== PROBLEM TO WORK ON ==
Count every line in the entries that contains "Pbcn". Report that count alone.

== SOURCE MATERIAL ==
- Er5Hg2Te2 [Cmce], (100) surface: r2SCAN+rVV10 work function 3.61 eV
- scheelite-type WPbO4, temperature: 900, bands: hse06, carriers: electrons, doping: 19: strained cells' stresses (r2SCAN) longitudinal modulus, as AMSET was given it 111 GPa
- rhombohedral Ta6C3N [R-3]: r2SCAN meta-GGA net magnetic moment 0.00 μB/atom
- rhombohedral SnAl3GeSb3 [R3m]: r2SCAN+rVV10 calculated band gap 0.66 eV
- K3WN3 [Cmcm], temperature: 600, bands: hse06, carriers: holes, doping: 19: perturbation theory (r2SCAN) electronic permittivity, as AMSET was given it 4.2
- orthorhombic Ag2La2Ca2Se3S3 [Pmn2_1]: r2SCAN meta-GGA volume 23.7 Å³/atom
- triclinic Mg2B2O5: r2SCAN meta-GGA mean linear thermal expansion at 300 K in the full quasi-harmonic approximation by r2SCAN 8.9 10⁻⁶/K, share of the positive part of the expansion at 300 K that modes with a negative Grüneisen parameter cancel, by r2SCAN 0.00 %, lowest thermal expansion in any direction at 300 K by r2SCAN 1.1 10⁻⁶/K, highest thermal expansion in any direction at 300 K by r2SCAN 19.2 10⁻⁶/K, thermal expansion along the least expanding axis at 300 K by r2SCAN 1.1 10⁻⁶/K
- monoclinic Mo2BaCs2O8 [C2/c], temperature: 300: Boltzmann equation in PET-MAD, on a structure that the potential relaxed and DFT didn't mean width of the phonons, as a share of their frequency, at 300 K by the Boltzmann equation in a learned potential 14.12 %
- monoclinic Bi2In2Na2Sb5As [Pm]: r2SCAN meta-GGA bulk modulus 21 GPa
- monoclinic Ag2Ge2Sb2Se5S (20-1) [P2_1]: r2SCAN meta-GGA surface energy 0.24 J/m2
- monoclinic TiHf3Pb4O12 [Pc]: r2SCAN meta-GGA bulk modulus 100 GPa
- trigonal GaCd2AsS2 [P3m1]: r2SCAN+rVV10 bulk modulus 66 GPa
- orthorhombic GaIn3LiP3TeS [Imm2], temperature: 300: Boltzmann equation in PET-MAD, on a structure that the potential relaxed and DFT didn't share of the lattice thermal conductivity that is tunnelling between modes at 300 K by the Boltzmann equation in a learned potential 0.69 %, share of the heat-carrying phonons' scattering that is by four-phonon collisions at 300 K by the Boltzmann equation in a learned potential 16.9 %, free path beyond which half of the heat is carried at 300 K by the Boltzmann equation in a learned potential 107.7 nm, lattice thermal conductivity along a at 300 K by the Boltzmann equation in a learned potential 18.01 W/(m K), lattice thermal conductivity along b at 300 K by the Boltzmann equation in a learned potential 17.13 W/(m K), lattice thermal conductivity along c at 300 K by the Boltzmann equation in a learned potential 4.03 W/(m K)
- NiAs-type MnSe [P63/mmc]: r2SCAN, Reuss's bound at 300 K Reuss bulk modulus at 300 K by r2SCAN 66.6 GPa
- orthorhombic BaRbP [Pbcn]: r2SCAN+rVV10 shear modulus 8 GPa, Young's modulus 21 GPa
- orthorhombic Rb3As9P2 [Pbcn]: r2SCAN+rVV10 shear modulus 4.3 GPa, Young's modulus 11.6 GPa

rev-vdW-DF2 run on RePtSe4 (P3m1, #156), under 0.5 GPa pressure finished: length of lattice vector a = 3.614 Å, c-axis lattice parameter = 11.30 Å, crystal density = 9.054 g/cc, mean nearest-neighbour (NN) spacing = 2.529 Å, average of the 6 shortest interatomic distances from the Pt site = 2.507 Å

First-principles data

compound & symmetry & system & method & energy relative to the unstrained structure [meV/atom] & mean biaxial stress (tension positive) [GPa] \\
\hline
K2ClBr & R-3m & +1.5% biaxial strain in the (0001) plane & PBE & 1.123 & 0.338 \\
Calculated properties

the Li<sub>3</sub>PO<sub>4</sub>(100) [Pnma]/Cu<sub>3</sub>AsS<sub>4</sub>(110) [Pmn2<sub>1</sub>] heterojunction was studied in r2SCAN+rVV10 with HSE06 band edges, where its valence-band edge of Li<sub>3</sub>PO<sub>4</sub> above that of Cu<sub>3</sub>AsS<sub>4</sub> equals -2.50 eV and its conduction-band edge of Li<sub>3</sub>PO<sub>4</sub> above that of Cu<sub>3</sub>AsS<sub>4</sub> equals 4.49 eV.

{"compound": "Zr2Pd3Pt4", "space_group": "C2/m", "method": "r2SCAN meta-GGA", "incompressibility [GPa]": 212}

* ZnSe(110)/SiO₂(100) (P4₁2₁2): r2SCAN+rVV10 with HSE06 band edges valence band discontinuity ΔEv (positive if higher in ZnSe) 2.32 eV, conduction band discontinuity ΔEc (positive if higher in ZnSe) -2.89 eV
* PbSe(110)/Ba₃SiO₅(112): r2SCAN+rVV10 with HSE06 band edges valence band discontinuity ΔEv (positive if higher in PbSe) 0.19 eV
* ScNi₂(100)/Ba₂ZrO₄(001) interface: r2SCAN+rVV10 (remark: this method failed a lab check: work of separation) ideal work of separation (W_sep) 1.57 J m-2
* In0.8125Ga0.1875P/In0.625Ga0.375As on InP(001): HSE06 + SOC conduction band discontinuity ΔEc (positive if higher in In₀.₆₂₅Ga₀.₃₇₅As) -0.431 eV, valence band discontinuity ΔEv (positive if higher in In₀.₈₁₂₅Ga₀.₁₈₇₅P) -0.402 eV, calculated band gap Eg of In₀.₈₁₂₅Ga₀.₁₈₇₅P 1.368 eV, calculated band gap Eg of In₀.₆₂₅Ga₀.₃₇₅As 0.536 eV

Calculated properties

[r2SCAN] Zr6Sb2P (space group P-62m, #189): volume-normalized absorption cross section of a small nanosphere in water (400–700 nm) = 17 μm²/μm³, volume-normalized absorption cross section of a small nanosphere in water (700–1350 nm) = 3.7 μm²/μm³
[r2SCAN] HfZr (space group Pmma): DOS at the Fermi level = 0.66 per eV per atom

Simulation summary

Al5 Ti1 in Cmmm, #65, neutral H in an interstitial position, supercell size: 36 atoms
functional: DFT-HSE06
density of states within about 0.4 eV of the Fermi level: 0.456 states/eV per atom

Ge6 Y5 in Cmmm, #65, Si substitutional on Ge (9-fold site), 1 out of 18
functional: DFT-r2SCAN
density of states within about 0.4 eV of the Fermi level: 0.414 states/eV per atom

FePt3 in P4/mmm
functional: HSE12
density of states within about 0.4 eV of the Fermi level: 0.428 states/eV per atom
largest spin moment on one atom: 3.989 μB
measured: FePt3 (Pm-3m): ordered moment 3.3 μB (for Fe)

Ga2 Ir1 La1 Pd1 in P4/nmm, #129, neutral Ga vacancy (5-fold site), supercell size: 30 atoms
functional: DFT-PBEsol
density of states within about 0.4 eV of the Fermi level: 0.634 states/eV per atom

Nb2PtPd9 in P4/mmm, Au substituting for Pd (site 3 of 4), 1 in 18
functional: DFT-HSE06
density of states within about 0.4 eV of the Fermi level: 0.403 states/eV per atom

1T-NbS2, Ru substitutional on Nb, 1 out of 9
functional: HISS
density of states within about 0.4 eV of the Fermi level: 0.326 states/eV per atom

Ag3 Co1 Ni4 in Cmmm, #65
functional: DFT-r2SCAN
density of states within about 0.4 eV of the Fermi level: 0.916 states/eV per atom
spin polarisation near the Fermi level: -68.61 %
largest spin moment on one atom: 2.180 μB
orbital moment of the most magnetic element: 0.071 μB

Ir1 Mg6 Zn1 in I4/mmm, #139, Cd substitutional on Zn, 1 out of 9
functional: optB86b-vdW
density of states within about 0.4 eV of the Fermi level: 0.320 states/eV per atom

Computed values

PET-OMat-S (machine-learned potential) predicts that BaPdSb (barium palladium antimonide) in P6<sub>3</sub>/mmc has a V/N of 30.7 Å³/atom.

SevenNet-l3i5 (machine-learned potential) gives GeMg<sub>3</sub>P<sub>6</sub>Si<sub>2</sub> in C2 a V/N of 21.7 Å³/atom.

MACE-MPA-0 (machine-learned potential) gives C<sub>3</sub>Ge<sub>7</sub>Si<sub>6</sub> in R3m (under 3 GPa) a V/N of 17.3 Å³/atom.

PET-OMAD-S (machine-learned potential) gives TaNbAs2 in Cm a V/N of 17.5 Å³/atom.

LDA predicts that PbSn<sub>2</sub>S<sub>3</sub> (lead tin sulfide) in P-3m1 has a V/N of 23.6 Å³/atom.

r2SCAN+D3(BJ) gives beta-O in R-3m (under 1.5 GPa) (remark: doubtful: the pseudopotential, basis or grid may have caused an error) a V/N of 14.5 Å³/atom.

PBEsol gives Al<sub>3</sub>BN<sub>2</sub>P<sub>2</sub> in P3m1 a V/N of 14.1 Å³/atom.

r2SCAN gives VRu<sub>2</sub>HfN<sub>4</sub> (vanadium ruthenium hafnium nitride) in P3m1 a V/N of 10.3 Å³/atom.

r2SCAN+rVV10 gives Al<sub>2</sub>Ge<sub>8</sub>H<sub>26</sub>N<sub>4</sub> in P-1 a V/N of 12.3 Å³/atom.

r2SCAN gives Ga5N3Se3 in Pmm2 a V/N of 16.3 Å³/atom.

MACE-MPA-0 (machine-learned potential) gives VReFe<sub>4</sub> intermetallic in F-43m (+2% (001) biaxial strain) a V/N of 12.3 Å³/atom.

PBEsol predicts that NbMoN<sub>2</sub> (niobium molybdenum nitride) in R-3m (under 3 GPa) has a V/N of 10.1 Å³/atom.

HSE06+D3(BJ) gives ordered Zr<sub>0.5</sub>Ti<sub>0.5</sub>Se<sub>2</sub> in P2/m (-3% [010] uniaxial strain) a V/N of 21.6 Å³/atom. Measurements on unstrained Zr0.5Ti0.5Se2 (P2/m) find a volume of 23.13 Å³/atom (diffraction).

PBEsol predicts that VCrAs2 in Pmc21, no. 26 has a V/N of 14.1 Å³/atom.

r2SCAN-L predicts that SrAuO2 in R-3m has a V/N of 20.1 Å³/atom.

HSE06 gives NbMn<sub>2</sub>Ga intermetallic in Fm-3m (spin-paired calculation) a V/N of 12.9 Å³/atom.

HSE06 gives HfOSe in P4/nmm a V/N of 14.4 Å³/atom.

LDA predicts that Ti2RhAl5 in C2/m has a V/N of 14.9 Å³/atom.

r2SCAN gives SrSi2-type BaSi<sub>2</sub> (-1.5% (001) biaxial strain) a V/N of 25.0 Å³/atom. Experiment gives unstrained BaSi2 (P-3m1) a volume of 25.20 Å³/atom (diffraction).

PBEsol predicts that CoSnF<sub>6</sub> (cobalt tin fluoride) in I4/m (magnetic moments reversed on every other (001) plane) has a V/N of 15.0 Å³/atom. Experimentally, CoSnF6 (R-3) has a volume of 13.65 Å³/atom (diffraction).

PET-OMat-S (machine-learned potential) gives Fe<sub>2</sub>PdPtTe<sub>8</sub> (iron palladium platinum telluride) in C2/m a V/N of 24.5 Å³/atom.

r2SCAN gives Bi5As4Te in Immm (at 3 GPa) a V/N of 27.1 Å³/atom.

PET-OMAD-S (machine-learned potential) predicts that In<sub>2</sub>Ga<sub>5</sub> intermetallic in R-3m has a V/N of 20.8 Å³/atom.

r2SCAN predicts that Ir<sub>3</sub>Co intermetallic in I4/mmm (-1% [001] uniaxial strain) (remark: doubtful) has a V/N of 13.5 Å³/atom.

r2SCAN gives ZrNiGa intermetallic in P-62m a V/N of 15.5 Å³/atom.

PBEsol predicts that ordered Hg<sub>0.5</sub>Mg<sub>0.5</sub>Te in P3m1 has a V/N of 34.0 Å³/atom.

mBEEF gives Ca<sub>4</sub>Bi<sub>2</sub>O (calcium bismuth oxide) in I4/mmm a V/N of 27.1 Å³/atom.

r2SCAN predicts that cubic perovskite BaMoO<sub>3</sub> in Pm-3m has a V/N of 13.2 Å³/atom.

SevenNet-0 (machine-learned potential) gives Ca<sub>2</sub>Pt<sub>2</sub>In intermetallic in C2/c (+0.5% (100) biaxial strain) a V/N of 23.5 Å³/atom.

r2SCAN predicts that MgPb<sub>3</sub>Sn<sub>2</sub>Se<sub>6</sub> (magnesium lead tin selenide) in P3m1 (-2% [11-20] uniaxial strain) has a V/N of 27.0 Å³/atom.

optB88-vdW gives Cd<sub>2</sub>ZnSb<sub>2</sub> (cadmium zinc antimonide) in P3m1 a V/N of 26.1 Å³/atom.

PET-OMat-S (machine-learned potential) predicts that full-Heusler Co<sub>2</sub>SnTi has a V/N of 14.1 Å³/atom. In the lab, it shows a volume of 14.02 Å³/atom (diffraction).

Simulation summary

r2SCAN+rVV10 predicts that Ce4S4Te3 (C2/m, #12) has an absolute value of the spin moment μ_S at the Ce site (SOC included) of 0.99 μ_B.
r2SCAN+rVV10 predicts that Pb2Cu(OH)4Cl2 (P4mm) has an absolute value of the spin moment μ_S at the Cu site (SOC included) of 0.69 μ_B.
r2SCAN meta-GGA predicts that BiPuO4 (I41/amd) has an absolute value of the spin moment μ_S at the Pu site (SOC included) of 3.03 μ_B and a spin contribution to the total magnetic moment with SOC of 2.87 μB per formula unit.
r2SCAN+U predicts that F7TiU (P21, #4) has an absolute value of the spin moment μ_S at the U site (SOC included) of 1.58 μ_B, an absolute value of the spin moment μ_S at the Ti site (SOC included) of 0.70 μ_B and a spin contribution to the total magnetic moment with SOC of 2.88 μB per formula unit.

== SOLUTION FOR THIS TASK ==
2